WASHINGTON-The Federal Communications Commission plans to re-auction returned C-block licenses March 23. The announcement, made last Wednesday, means the FCC will not wait for various bankruptcy courts to determine the fate of C-block licenses held by firms in bankruptcy litigation but will go forward and reissue those licenses returned through its recent election process completed June 8.
The FCC will use the same eligibility rules used for the original C-block auction. All applicants qualifying as entrepreneurs under the FCC’s rules and all original C-block auction applicants whose applications were accepted for filing are eligible to participate in the re-auction. C-block licensees that surrendered their licenses pursuant to the disaggregation or amnesty with prepayment credit options are ineligible to reacquire their surrendered licenses by any means, including re-auction, until March 23, 2001. Entities in default are not permitted to participate in the re-auction.
The re-auction “brings us one step closer to the goal of getting returned C-block spectrum back into the marketplace,” FCC Chairman William Kennard said in a statement. Kennard also took the opportunity in the statement to appeal again for bankruptcy legislation that would “clarify that licenses to use the public airwaves are not private property that can be tied up in bankruptcy litigation. Competition is not advanced when entities are permitted to hoard licenses behind the shield of bankruptcy.”
The FCC has set a ceiling for the minimum opening bids at no more than 10 percent of the amount of the net high bid in the original auction. Additionally, upfront payments will be no higher than six cents per megahertz per population. Former defaulters participating in the re-auction will be required to pay upfront 50 percent more than other participants.

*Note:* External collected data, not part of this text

* GaMg₂AgS₄(001) (I-42m), from the bulk band edges: ML-r2SCAN ionization potential 7.25 eV
* Co₃ThY₅C₆ (Imm2): ML-r2SCAN bulk elastic modulus 115 GPa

# ML estimates for known or invented materials (not calculations)

[ML-r2SCAN with hybrid band edges] AlGaAs2–a-La0.6B0.4O1.5 interface (remark: a learned potential made the glass; this method failed a lab check): conduction band offset (insulator relative to the semiconductor) = 1.8 eV
[ML-r2SCAN with hybrid band edges] 4H-SiC–a-Ta0.7Tm0.3O2.2 interface (remark: a learned potential made the glass; this method failed a lab check; 4f levels left out): conduction band offset (insulator relative to the semiconductor) = 0.3 eV
[ML-r2SCAN with hybrid band edges] amorphous Be0.9Y0.1O0.64N0.27 on 4H-SiC (remark: a learned potential made the glass; this method failed a lab check): conduction band offset (insulator relative to the semiconductor) = 1.3 eV
[ML-r2SCAN with hybrid band edges] ML WS2–a-BaO interface (remark: a learned potential made the glass; this method failed a lab check): conduction band offset (insulator relative to the semiconductor) = 2.4 eV
[ML-r2SCAN with hybrid band edges] GaN–a-Al0.5Zr0.5O1.07N0.46 interface (remark: a learned potential made the glass; this method failed a lab check): conduction band offset (insulator relative to the semiconductor) = 1.2 eV
[ML-r2SCAN with hybrid band edges] 3C-SiC–a-Al0.6Si0.4O1.7 interface (remark: a learned potential made the glass; this method failed a lab check): conduction band offset (insulator relative to the semiconductor) = 2.9 eV
[ML-r2SCAN with hybrid band edges] GaN–a-Nb0.8Mg0.2O1.89N0.21 interface (remark: a learned potential made the glass; this method failed a lab check): conduction band offset (insulator relative to the semiconductor) = 0.7 eV
[ML-r2SCAN with hybrid band edges] 4H-SiC–a-LuPrO3 interface (remark: a learned potential made the glass; this method failed a lab check; 4f levels left out): conduction band offset (insulator relative to the semiconductor) = -0.1 eV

# Neural-network predictions

[ML-r²SCAN+rVV10] amorphous Si67Hf33 oxynitride with 6% N (remark: a learned potential made the glass): E = 86 GPa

ML-r2SCAN gives Na₂HgSiO₄ (space group No. 121) (remark: without LO-TO splitting) a highest optical phonon frequency at Γ of 872 1/cm. ML-r2SCAN+rVV10 gives TbInSeBr₂O₄ (space group No. 166) (remark: without LO-TO splitting) a highest optical phonon frequency at Γ of 851 1/cm. ML-r2SCAN gives NaMg₂TaN₃F (space group No. 38) (remark: without LO-TO splitting) a highest optical phonon frequency at Γ of 772 1/cm. ML-r2SCAN predicts that Tm₂RuO₆ (space group No. 14) (remark: without LO-TO splitting) has a highest optical phonon frequency at Γ of 739 1/cm. ML-r2SCAN predicts that Mg₂ScAsO₆ (space group No. 14) (remark: without LO-TO splitting) has a highest optical phonon frequency at Γ of 764 1/cm. ML-r2SCAN+rVV10 gives Zn₂Cd₂TeSe₃ (space group No. 5) (remark: without LO-TO splitting) a highest optical phonon frequency at Γ of 210 1/cm. ML-r2SCAN gives Sr2PtCO6 (space group C2/m) (remark: without LO-TO splitting) a highest optical phonon frequency at Γ of 1293 1/cm. ML-r2SCAN predicts that NiAl₆TiO₁₂ (space group No. 148) (remark: without LO-TO splitting) has a highest optical phonon frequency at Γ of 795 1/cm. ML-r2SCAN predicts that NaCa₃Zr₃Te₉S₂ (space group No. 2) (remark: without LO-TO splitting) has a highest optical phonon frequency at Γ of 318 1/cm. ML-r2SCANh gives BiAlO4 (space group P2/c) (remark: without LO-TO splitting) a highest optical phonon frequency at Γ of 739 1/cm. ML-r2SCAN+rVV10 gives C18H14BrN (space group P1) (remark: without LO-TO splitting) a highest optical phonon frequency at Γ of 3199 1/cm. ML-r2SCAN+U gives Y₂Mo₄O₁₅ (space group No. 14) (remark: without LO-TO splitting) a highest optical phonon frequency at Γ of 1003 1/cm. ML-r2SCAN gives LaIr₂ (space group No. 194) (remark: without LO-TO splitting) a highest optical phonon frequency at Γ of 190 1/cm. ML-r2SCAN predicts that Mg₆GeO₈ (space group No. 225) (remark: without LO-TO splitting) has a highest optical phonon frequency at Γ of 637 1/cm. ML-r2SCAN predicts that SiIr3 (space group Immm) (remark: without LO-TO splitting) has a highest optical phonon frequency at Γ of 341 1/cm. ML-r2SCAN gives Ce₇NdCo₄Se₁₆ (space group No. 7) (remark: without LO-TO splitting) a highest optical phonon frequency at Γ of 248 1/cm. ML-r2SCAN+rVV10 gives Cr₃Te₂As₃Se (space group No. 156) (remark: without LO-TO splitting) a highest optical phonon frequency at Γ of 291 1/cm. ML-r2SCAN+U predicts that CaMnNO₆ (space group No. 163) (remark: without LO-TO splitting) has a highest optical phonon frequency at Γ of 1030 1/cm. ML-r2SCAN+U gives Mn₆CoPt₃O₂₀ (space group No. 49) (remark: without LO-TO splitting) a highest optical phonon frequency at Γ of 738 1/cm. ML-r2SCAN+U+rVV10 predicts that Na₂FeCl₄ (space group No. 4) (remark: without LO-TO splitting) has a highest optical phonon frequency at Γ of 299 1/cm. ML-r2SCAN+U predicts that Al₂Fe₂AsPO₁₀ (space group No. 29) (remark: without LO-TO splitting) has a highest optical phonon frequency at Γ of 1117 1/cm. ML-r2SCAN predicts that Ta₂Nb₃V₂P₃O₂₅ (space group No. 2) (remark: without LO-TO splitting) has a highest optical phonon frequency at Γ of 1178 1/cm. ML-HSE06 predicts that GdLuGaAlO₆ (space group No. 4) (remark: without LO-TO splitting) has a highest optical phonon frequency at Γ of 725 1/cm. ML-r2SCAN gives BaSnGeO₅ (space group No. 15) (remark: without LO-TO splitting) a highest optical phonon frequency at Γ of 828 1/cm.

Businesses with no more than $40 million annual gross revenues will be eligible for a 15-percent bidding credit and businesses with no more than $15 million annual gross revenue will be eligible for a 25-percent bidding credit.
The C-block auction became a problem for the FCC two years ago when winners in the original auction pledged $10.2 billion for licenses to offer personal communications services. After the auction, some winners found it difficult to raise the necessary capital to pay for the licenses.
The Congressional Budget Office has estimated between $3 billion and $5 billion eventually will be paid for C-block licenses. So far, the FCC has collected $1 billion.